_EXERCISE INSTRUCTIONS_.
From the paragraph beginning "Jesus knew this propensity in people" in the text on the Gospel and social sin, list the three ways in which a seed fails, naming for each the ground or plant involved and the human response or condition it represents.
TEXT EXCERPT START
Jesus knew this propensity in people, and this is one of the messages that He is sending to us today in the Gospel reading. He knew that He could teach any number of things about God and His expectations on how we should act, each one a seed that was looking for fertile ground in us in which it would grow. We could reject it out of hand, the seed falling on the hard ground of the walkway, but that probably doesn't describe most of you here, since you've at least come to listen to the Word of God. We can listen to it, but not understand it and where it will fail to take root in the rocky ground our lives, usually because we don't take the time to really study and contemplate it and really examine how it should cause real change in what we do. We can also hear it, but let the cares of the world, the weeds, choke it off. Twain's little town was the proverbial Southern briar patch.
Another aspect of the Gospel today is the question of how bountiful the harvest will be. It is not like no seed has taken root within us: many seeds from Christ's teachings have taken root in all of us. However, is our harvest a hundred-fold, or just thirty-fold? This is why our Mass always includes the Liturgy of the Word and a homily that explains it and hopefully brings the relevance of its teachings into our everyday lives. We should never stop growing and learning, becoming more like Christ.
With all that is going on in the world and our country right now, I think we have a learning opportunity to apply the lessons of today's Gospel. Since the events, sometimes violent, in recent weeks have dug up the ground here, maybe this is the opportunity that people of good will to tend the seeds of Christian teaching to come of out this better than we were before it. The Catholic Church has a proud history of standing up for the God-given dignity of the human person, from conception to natural death. We cannot argue that all life is precious, deserving of human dignity and respect, and then not spend some time looking at the treatment of others which affect this dignity as humans at all stages of life, and therefore we must all take a hard look at the sin of racism.
I would challenge you today to look for weeds that may be choking off the seeds that Christ has planted in you of which you may be unaware. There is a type of sin known as social sin. Social sin is a sin that is so widely practiced within a society that people, growing up and seeing it from their infancy, become unaware of it and practice it without thinking, as the way that the world is. Slavery is a good example of this, which is the second lesson Mr. Twain can help us with today. Although he wrote Huckleberry Finn almost forty years after the civil war, he sets it in the time before it, when slavery was legal. Throughout the book, Huck is confronted with the cruel treatment of the slave Jim. He is conflicted by what he sees, since it doesn't seem right given his own vicious treatment at the hands his drunken father, but usually does nothing about it because the law condones it and because people who are respected in the community engage in it. This, then, is social sin: sin which we either do not see at all because we become used to it, or when we do start to question it we have society either telling us or showing us that it is okay.
TEXT EXCERPT END
MATERIAL PROVIDED START
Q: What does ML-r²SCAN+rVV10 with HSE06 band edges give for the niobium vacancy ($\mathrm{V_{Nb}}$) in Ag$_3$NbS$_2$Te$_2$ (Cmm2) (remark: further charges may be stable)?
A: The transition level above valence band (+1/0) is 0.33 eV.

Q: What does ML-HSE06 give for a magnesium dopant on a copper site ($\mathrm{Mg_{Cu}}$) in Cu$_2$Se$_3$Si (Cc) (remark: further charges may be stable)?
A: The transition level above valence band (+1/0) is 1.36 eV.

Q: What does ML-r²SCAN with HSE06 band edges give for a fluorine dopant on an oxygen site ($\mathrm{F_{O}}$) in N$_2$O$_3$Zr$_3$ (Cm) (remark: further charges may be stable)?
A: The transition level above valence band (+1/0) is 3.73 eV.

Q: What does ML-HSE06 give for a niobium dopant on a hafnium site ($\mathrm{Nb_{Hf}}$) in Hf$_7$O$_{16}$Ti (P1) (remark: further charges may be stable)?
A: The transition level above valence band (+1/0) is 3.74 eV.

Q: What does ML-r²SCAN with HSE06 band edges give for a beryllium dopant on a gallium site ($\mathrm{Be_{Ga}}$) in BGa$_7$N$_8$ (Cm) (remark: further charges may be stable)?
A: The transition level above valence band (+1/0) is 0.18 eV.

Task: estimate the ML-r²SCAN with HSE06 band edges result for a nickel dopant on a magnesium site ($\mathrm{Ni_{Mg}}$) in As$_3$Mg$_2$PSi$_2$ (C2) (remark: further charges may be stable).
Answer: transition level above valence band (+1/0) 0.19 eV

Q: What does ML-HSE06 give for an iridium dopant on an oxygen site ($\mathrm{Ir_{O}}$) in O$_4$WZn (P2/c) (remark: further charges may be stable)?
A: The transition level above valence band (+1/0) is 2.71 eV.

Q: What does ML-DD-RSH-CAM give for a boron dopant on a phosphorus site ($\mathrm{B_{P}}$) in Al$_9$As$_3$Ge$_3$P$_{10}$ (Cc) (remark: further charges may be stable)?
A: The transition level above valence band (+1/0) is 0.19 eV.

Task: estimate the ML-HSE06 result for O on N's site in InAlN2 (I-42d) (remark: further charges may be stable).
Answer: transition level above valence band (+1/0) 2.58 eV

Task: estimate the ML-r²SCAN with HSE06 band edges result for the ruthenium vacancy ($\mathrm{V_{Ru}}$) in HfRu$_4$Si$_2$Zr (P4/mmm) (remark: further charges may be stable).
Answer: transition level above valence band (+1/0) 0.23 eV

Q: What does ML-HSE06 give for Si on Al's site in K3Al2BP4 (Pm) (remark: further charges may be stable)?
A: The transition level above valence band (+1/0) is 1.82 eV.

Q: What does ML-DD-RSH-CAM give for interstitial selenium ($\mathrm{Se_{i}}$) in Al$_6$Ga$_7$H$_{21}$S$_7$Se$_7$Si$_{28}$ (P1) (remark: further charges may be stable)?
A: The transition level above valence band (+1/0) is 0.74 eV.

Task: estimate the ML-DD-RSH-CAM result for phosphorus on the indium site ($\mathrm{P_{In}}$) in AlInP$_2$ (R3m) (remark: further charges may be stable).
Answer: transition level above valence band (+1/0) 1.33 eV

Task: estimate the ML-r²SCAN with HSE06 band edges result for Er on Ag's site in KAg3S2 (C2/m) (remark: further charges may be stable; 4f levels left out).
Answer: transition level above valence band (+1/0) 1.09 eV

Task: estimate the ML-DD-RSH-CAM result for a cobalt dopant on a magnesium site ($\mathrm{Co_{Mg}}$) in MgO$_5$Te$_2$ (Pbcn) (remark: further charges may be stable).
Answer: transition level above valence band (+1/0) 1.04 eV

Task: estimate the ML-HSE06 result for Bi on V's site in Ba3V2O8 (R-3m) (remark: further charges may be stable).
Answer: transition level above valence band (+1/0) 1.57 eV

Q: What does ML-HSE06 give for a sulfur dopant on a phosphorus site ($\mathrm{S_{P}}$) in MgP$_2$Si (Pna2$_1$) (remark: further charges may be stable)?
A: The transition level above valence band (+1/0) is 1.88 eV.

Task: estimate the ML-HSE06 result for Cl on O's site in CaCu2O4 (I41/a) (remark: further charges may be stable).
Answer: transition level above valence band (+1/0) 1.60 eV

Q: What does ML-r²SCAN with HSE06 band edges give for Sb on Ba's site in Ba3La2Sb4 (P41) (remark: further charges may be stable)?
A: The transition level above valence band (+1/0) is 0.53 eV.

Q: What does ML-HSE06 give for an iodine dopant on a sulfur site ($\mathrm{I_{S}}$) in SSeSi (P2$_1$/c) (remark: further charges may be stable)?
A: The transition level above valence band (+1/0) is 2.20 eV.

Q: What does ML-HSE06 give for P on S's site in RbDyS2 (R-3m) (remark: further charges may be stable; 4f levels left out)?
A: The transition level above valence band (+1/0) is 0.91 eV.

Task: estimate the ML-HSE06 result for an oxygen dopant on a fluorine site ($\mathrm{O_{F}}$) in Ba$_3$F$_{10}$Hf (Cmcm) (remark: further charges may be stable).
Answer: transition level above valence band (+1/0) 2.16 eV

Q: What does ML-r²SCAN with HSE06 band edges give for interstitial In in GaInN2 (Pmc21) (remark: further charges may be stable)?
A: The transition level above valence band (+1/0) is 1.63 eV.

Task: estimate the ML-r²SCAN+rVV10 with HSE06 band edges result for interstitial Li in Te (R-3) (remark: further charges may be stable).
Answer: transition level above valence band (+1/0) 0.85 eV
MATERIAL PROVIDED END
MATERIAL PROVIDED START
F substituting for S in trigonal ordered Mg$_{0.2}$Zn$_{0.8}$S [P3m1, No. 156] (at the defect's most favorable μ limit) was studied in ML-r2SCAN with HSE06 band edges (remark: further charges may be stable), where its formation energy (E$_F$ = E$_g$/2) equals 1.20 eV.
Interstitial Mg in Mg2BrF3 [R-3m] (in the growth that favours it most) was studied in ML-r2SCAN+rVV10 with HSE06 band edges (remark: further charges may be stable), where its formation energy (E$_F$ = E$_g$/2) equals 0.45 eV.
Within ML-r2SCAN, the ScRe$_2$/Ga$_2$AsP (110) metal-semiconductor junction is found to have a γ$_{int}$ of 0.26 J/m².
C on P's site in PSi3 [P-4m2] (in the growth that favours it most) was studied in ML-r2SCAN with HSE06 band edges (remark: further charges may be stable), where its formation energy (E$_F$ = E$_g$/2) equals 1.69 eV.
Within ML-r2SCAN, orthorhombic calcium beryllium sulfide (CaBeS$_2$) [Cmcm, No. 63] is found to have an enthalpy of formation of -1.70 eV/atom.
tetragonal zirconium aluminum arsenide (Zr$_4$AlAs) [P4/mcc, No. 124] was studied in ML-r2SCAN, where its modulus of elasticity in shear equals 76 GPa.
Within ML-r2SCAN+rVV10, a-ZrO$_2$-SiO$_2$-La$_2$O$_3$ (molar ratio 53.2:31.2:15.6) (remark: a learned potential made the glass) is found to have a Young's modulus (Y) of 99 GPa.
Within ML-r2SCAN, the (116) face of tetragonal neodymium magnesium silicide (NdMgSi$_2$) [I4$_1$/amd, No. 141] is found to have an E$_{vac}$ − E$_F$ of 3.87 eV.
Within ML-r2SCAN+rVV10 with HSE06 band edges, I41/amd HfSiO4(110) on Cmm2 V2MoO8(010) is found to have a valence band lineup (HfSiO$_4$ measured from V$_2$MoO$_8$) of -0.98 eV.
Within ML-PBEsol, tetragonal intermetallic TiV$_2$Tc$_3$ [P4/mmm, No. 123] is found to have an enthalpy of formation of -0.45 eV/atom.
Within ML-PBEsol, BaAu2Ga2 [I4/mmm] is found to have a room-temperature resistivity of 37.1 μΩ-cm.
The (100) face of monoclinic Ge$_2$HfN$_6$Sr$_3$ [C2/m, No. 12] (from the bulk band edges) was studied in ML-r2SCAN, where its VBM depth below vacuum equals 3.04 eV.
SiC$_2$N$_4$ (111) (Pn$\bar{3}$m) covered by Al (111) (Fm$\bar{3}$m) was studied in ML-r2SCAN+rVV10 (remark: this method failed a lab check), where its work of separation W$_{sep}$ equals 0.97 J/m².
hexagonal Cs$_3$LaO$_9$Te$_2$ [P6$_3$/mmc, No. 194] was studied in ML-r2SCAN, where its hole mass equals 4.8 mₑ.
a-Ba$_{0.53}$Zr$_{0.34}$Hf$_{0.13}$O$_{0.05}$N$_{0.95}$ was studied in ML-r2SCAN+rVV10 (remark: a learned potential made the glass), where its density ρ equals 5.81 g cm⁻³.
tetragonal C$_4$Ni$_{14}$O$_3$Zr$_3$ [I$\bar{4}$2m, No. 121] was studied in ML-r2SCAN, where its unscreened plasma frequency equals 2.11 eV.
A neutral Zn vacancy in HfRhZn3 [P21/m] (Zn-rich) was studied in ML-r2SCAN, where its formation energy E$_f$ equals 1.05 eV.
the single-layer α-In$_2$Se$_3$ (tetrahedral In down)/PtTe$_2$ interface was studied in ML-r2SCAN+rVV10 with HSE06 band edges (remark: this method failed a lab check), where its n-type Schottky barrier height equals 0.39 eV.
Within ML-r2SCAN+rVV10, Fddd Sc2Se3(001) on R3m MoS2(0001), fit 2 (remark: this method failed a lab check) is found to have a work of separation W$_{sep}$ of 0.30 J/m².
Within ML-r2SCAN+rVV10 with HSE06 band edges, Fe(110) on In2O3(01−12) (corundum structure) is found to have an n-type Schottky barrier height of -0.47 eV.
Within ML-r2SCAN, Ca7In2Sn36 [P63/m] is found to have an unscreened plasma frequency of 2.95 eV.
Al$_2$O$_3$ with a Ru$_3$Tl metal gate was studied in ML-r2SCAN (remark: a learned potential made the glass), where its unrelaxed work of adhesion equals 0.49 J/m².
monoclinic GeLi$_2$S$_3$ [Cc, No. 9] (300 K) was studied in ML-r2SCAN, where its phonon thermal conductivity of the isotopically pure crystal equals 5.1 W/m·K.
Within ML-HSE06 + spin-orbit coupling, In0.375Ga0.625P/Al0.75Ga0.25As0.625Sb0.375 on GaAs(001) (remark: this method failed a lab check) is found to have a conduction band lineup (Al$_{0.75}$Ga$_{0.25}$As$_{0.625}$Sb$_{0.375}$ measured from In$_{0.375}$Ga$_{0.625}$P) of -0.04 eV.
MATERIAL PROVIDED END
_SOLUTION TO THIS TASK_.
- Hard ground of the walkway: the teaching is rejected out of hand.
- Rocky ground: the teaching is listened to but not understood, and it fails to take root.
- Weeds: the teaching is heard, but the cares of the world are allowed to choke it off.